Despite rumors that Caravaggio’s Nativity was destroyed on the night of the theft when the thieves rolled it up in a carpet, or when one of the mafiosi used it as a rug, or when it was stashed in a stable and torn apart by pigs, it was apparently intact in the 1980s, if the stories are true that an Italian art historian was taken blindfolded to see it in Sicily. Thanks to digital technology, a full-size reproduction has been installed in the Oratory, which has been beautifully restored in recent years. The only surviving photograph of the painting was in black and white, but the reproduction has been transformed into a color image through comparison with Caravaggio’s available works. Thanks to the archival investigations of the art historian Michele Cuppone, one of the greatest experts on the Nativity and its vicissitudes, we know that it was always destined for the Oratory of Saint Lawrence, but Caravaggio received the commission and carried it out not in Palermo in 1609, as scholars once thought, but in Rome in 1600, in the same studio where Maffeo Barberini had sat for his portrait a little over a year earlier.
Twenty years after the fact, the ironies of this singularly bumbling act of thievery inspired the Sicilian writer Leonardo Sciascia’s final novel, A Simple Story, composed and published in 1989, nearly three decades before Grado’s evidence changed the details of the tawdry tale as it had been generally understood. Not that any new revelation could change the force of Sciascia’s scathing, not-so-simple story and its essential point: for all its greatness and importance to the world of culture, the stolen Caravaggio was only a minor sideline to the Mafia’s real business of drugs and arms, a business so lucrative in a poverty-stricken region that the mob’s influence, and the fear of its violence, had long since corrupted every level of society. Caravaggio’s altarpiece, known simply as “the painting,” is not only physically hidden in Sciascia’s account but, more importantly, buried beneath layer upon layer of conspiracy, complicity, the sworn silence of omertà, and brute ignorance. Masterfully, in true Cosa Nostra style, Sciascia crafts his story by oblique, menacing suggestion: “the painting” has no author; blunt words like “Mafia” and “drugs” barely appear; a stream of apparently casual conversation provides the soundtrack for a deadly duel.

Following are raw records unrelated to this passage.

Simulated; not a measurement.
{"formula": "BaBe2N2", "space_group": "I4/mcm", "property": "dielectric response", "method": {"name": "r²SCAN perturbation theory, at 0 K", "program": "dft", "known_error": "In our tests against measurements, in r²SCAN, electronic permittivities of main-group and closed-shell compounds were typically 4% too high (65 crystals), and static ones under 20 were 4% off (85, mostly measured at room temperature)."}, "notes": ["The indices and the reflectance, at normal incidence, hold well below the gap and above the vibrations, and the polarisability is by Clausius and Mossotti's relation. A single permittivity is a mean over directions, and the single index and the reflectance follow from the mean electronic permittivity. The principal indices are listed lowest first, and the birefringence is their spread.", "Tensors have x along a and y in the plane of a and b, and a Born tensor is that of the atom at its site's listed position, with a row for each direction of the field.", "The listed frequencies are harmonic, at Γ and transverse, with each degenerate set given once. Stability away from Γ wasn't calculated.", "The remaining notes are on the crystal's structure and ground state.", "The gap in r²SCAN is typically 20 to 30% too narrow, by our tests."], "caution": "Some of these results are doubtful; see the notes after them.", "values": {"static_permittivity": 14.3, "electronic_permittivity": 5.08, "ionic_permittivity": 9.22, "refractive_index": 2.25, "principal_refractive_indices": [2.228, 2.228, 2.303], "birefringence": 0.075, "reflectance_below_the_gap": 0.148, "electronic_polarisability_Å3_per_formula_unit": 9.24, "static_permittivity_tensor": [[11.2, 0, 0], [0, 11.2, 0], [0, 0, 20.6]], "electronic_permittivity_tensor": [[4.96, 0, 0], [0, 4.96, 0], [0, 0, 5.3]], "born_charges_e": [{"site": "Ba", "mean": 2.61, "tensor": [[2.13, 0, 0], [0, 2.13, 0], [0, 0, 3.57]]}, {"site": "Be", "mean": 1.46, "tensor": [[2.05, 0.16, 0], [0.16, 2.05, 0], [0, 0, 0.3]]}, {"site": "N", "mean": -2.77, "tensor": [[-3.11, -0.41, 0], [-0.41, -3.11, 0], [0, 0, -2.08]]}], "infrared_active_frequencies_cm-1": [156, 174, 593, 657, 791, 879], "permittivity_that_each_adds": [4.95, 2.58, 0.16, 0.13, 0.37, 1.03], "other_optical_frequencies_cm-1": [89, 93, 157, 223, 279, 575, 582, 637, 639, 663, 665, 809, 985, 1000], "highest_polar_longitudinal_frequency_cm-1": 1036}, "structure": {"cell": {"a": 5.645, "c": 8.434}, "sites": [["Ba", "4a", 0, 0, 0.25], ["Be", "8h", 0.1283, 0.6283, 0], ["N", "8h", 0.3337, 0.8337, 0]], "relaxed_in": "r²SCAN", "starting_structure": "a calculated one from the Materials Project"}, "ground_state": {"method": "r²SCAN", "program": "dft", "energy_above_hull_meV_per_atom": 0, "magnetic_order": "none"}, "notes_on_the_results": {"notes": ["The k-mesh may be coarse for the vibrations. It wasn't refined further, since a small error in their forces would change the static permittivity by under 4%.", "Of the 9.22 that the ions add to the mean permittivity, 4.95 comes from the vibration at 156 cm⁻¹ (kinetic energy 60% N, 24% Ba and 16% Be), 2.58 from that at 174 cm⁻¹ (48% N, 27% Be and 25% Ba) and 1.03 from that at 879 cm⁻¹ (52% Be and 47% N). The polar vibrations' mean frequency, weighted by what each adds and taken over inverse squares, is 178 cm⁻¹.", "The lowest optical vibration's kinetic energy is 83% Ba and 13% N, and the highest one's 62% Be and 38% N.", "The structure's symmetry forbids piezoelectricity."]}, "run_times": {"this_property": ["r²SCAN DFPT Γ-point phonons, permittivity and Born charges with their ground state (10 atoms, 5×5×5 k-mesh, further k-points of its own for the field's response): 15 s on 16 vCPUs (AMD EPYC)."]}}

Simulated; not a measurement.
{"formula": "CsRbTl2Br4", "space_group": "P2/m", "property": "Bader charges", "method": {"name": "r²SCAN+rVV10, with Bader's analysis of the density", "program": "our DFT code", "known_error": "In our tests on over 100 crystals, our DFT code's and VASP's mean charges of an element differed by 0.01 e in the median, and by about 0.3 e at most, in perchlorates, where our DFT code's match a calculation with all the electrons."}, "notes": ["A Bader charge is not an oxidation state: in a salt it's usually smaller, and in an alloy it also counts how the atoms share the space.", "Our own script averages the atoms' charges, and gives any maximum of the density on a bond between two like atoms of a non-metal or metalloid to those atoms.", "The values leave out spin–orbit coupling.", "The remaining notes are on the crystal's structure and ground state.", "Without spin–orbit coupling, the gap in r²SCAN+rVV10 of a halide of Tl or Pb is typically about 10% too narrow.", "With spin–orbit coupling a gap in r²SCAN+rVV10 is usually too narrow, so it needn't be nearer the real one than the gap without."], "structure": {"cell": {"a": 8.328, "b": 4.825, "c": 8.38, "beta": 109.5}, "sites": [["Cs", "1a", 0, 0, 0], ["Rb", "1f", 0, 0.5, 0.5], ["Tl", "1e", 0.5, 0.5, 0], ["Tl", "1g", 0.5, 0, 0.5], ["Br", "2m", 0.2628, 0, 0.7476], ["Br", "2n", 0.2685, 0.5, 0.263]], "relaxed_in": "r²SCAN+rVV10", "starting_structure": "a calculated one from the Alexandria database"}, "values": {"mean_charges_e": {"Cs": 0.82, "Rb": 0.84, "Tl": 0.68, "Br": -0.75}, "mean_basin_volumes_Å3": {"Cs": 39.1, "Rb": 30.1, "Tl": 34.2, "Br": 44.0}}, "ground_state": {"method": "r²SCAN+rVV10", "program": "our DFT code", "energy_above_hull_meV_per_atom": 40, "magnetic_order": "none"}, "run_times": {"this_property": ["Our DFT code, r²SCAN+rVV10 single point with Bader charges (8 atoms, 120 k-points): 32 s on 4 vCPUs (Intel Xeon)."]}}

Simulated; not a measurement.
{"formula": "NbV2W3", "space_group": "C2/m", "property": "orbital make-up of the electronic states", "method": {"name": "r²SCAN, with Löwdin's projections of the states", "program": "our DFT code", "known_error": "In our tests on 61 crystals, our DFT code and VASP agreed within 0.05 eV on a centre and 1 point on a share nine times in ten, but another choice of orbitals often changes a share by 10 to 60% of itself, and typically moves a centre by 0.1 eV, or by 0.3 for an early metal's d and 0.7 for a metal's p."}, "notes": ["Our DFT code projects the states on free atoms' orbitals, made orthogonal by Löwdin's method, and our own script averages over energy, so counts and shares are approximate.", "A shell's centre is the mean energy of the middle 80% of its filled states, over all its element's atoms, and its marks are the means around their 10% and 90% points. Its count includes its share of the bonds, so a formally empty shell has one too.", "Energies are from the Fermi level, and states are counted down to −17 eV. A shell may have gaps between its marks, so its centre is a mean and needn't be a level. Weight in a distant band can pull a mark far out, and the centre too.", "Densities of states are of both spins, and are converged to about 5%, except beside narrow peaks and in dips. Those at the Fermi level are averaged over about 0.1 eV, so beside a steep edge they take in its tail.", "The rest of the states lies in shells that aren't named, such as most elements' outer s, or in no orbital, as between the atoms. Most metals' empty p shells aren't projected on, so their neighbours' counts and shares take in part of that weight.", "These states are calculated without spin–orbit coupling, which would split W 5d."], "structure": {"cell": {"a": 15.937, "b": 3.135, "c": 8.801, "beta": 123.1}, "sites": [["Nb", "4i", 0.0825, 0, 0.4627], ["V", "4i", 0.2495, 0, 0.8788], ["V", "4i", 0.4114, 0, 0.2793], ["W", "4i", 0.0861, 0, 0.9574], ["W", "4i", 0.2491, 0, 0.3704], ["W", "4i", 0.4163, 0, 0.7944]], "relaxed_in": "r²SCAN", "starting_structure": "a calculated one from the Alexandria database"}, "values": {"filled_shells": {"Nb 4d": {"electrons_per_atom": 4.4, "centre_eV": -2.04, "lower_mark_eV": -4.1, "upper_mark_eV": -0.5}, "V 3d": {"electrons_per_atom": 3.9, "centre_eV": -1.34, "lower_mark_eV": -3.2, "upper_mark_eV": -0.3}, "W 5d": {"electrons_per_atom": 5.0, "centre_eV": -2.48, "lower_mark_eV": -4.6, "upper_mark_eV": -0.7}}, "states_at_the_fermi_level_per_eV_per_atom": 0.78, "mean_states_per_eV_per_atom_in_ranges_from_the_fermi_level": {"−1.5 to 0 eV": 1.33, "−0.3 to 0 eV": 1.0, "0 to 0.3 eV": 0.6, "0 to 1.5 eV": 0.53}, "shares_at_the_fermi_level_percent": {"V 3d": 44, "W 5d": 27, "Nb 4d": 13, "the rest": 15}, "states_at_the_fermi_level_per_eV_per_atom_of_its_element": {"Nb 4d": 0.63, "V 3d": 1.04, "W 5d": 0.42}}, "ground_state": {"method": "r²SCAN", "program": "our DFT code", "energy_above_hull_meV_per_atom": 58, "magnetic_order": "none"}, "notes_on_the_results": {"notes": ["Within 1.5 eV of the Fermi level the density of states, per eV and atom and averaged over about 0.1 eV, is highest (1.66) at −0.90 eV. It stays above half of that from −2.53 to −0.03 eV, which reaches beyond those 1.5 eV. Within 1.5 eV of the Fermi level it is lowest (0.40) at +0.55 eV."]}, "run_times": {"this_property": ["Our DFT code, r²SCAN single point with density of states (12 atoms, 12×12×12 k-mesh, 22×22×22 k-mesh for the density of states): 4.8 min on 16 vCPUs (AMD EPYC)."]}}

And yet, in its absence, Caravaggio’s Nativity, that supposedly inert piece of painted canvas, has created a real-life story of its own: the parable of how a stolen image of divine humility turned on its thieves and robbed them of their own greatest treasures, profit and bella figura, revealing them in all their vacuity. By now its keepers might as well give this treasure back to the world. They have nothing more to gain from it—and no honor left to lose.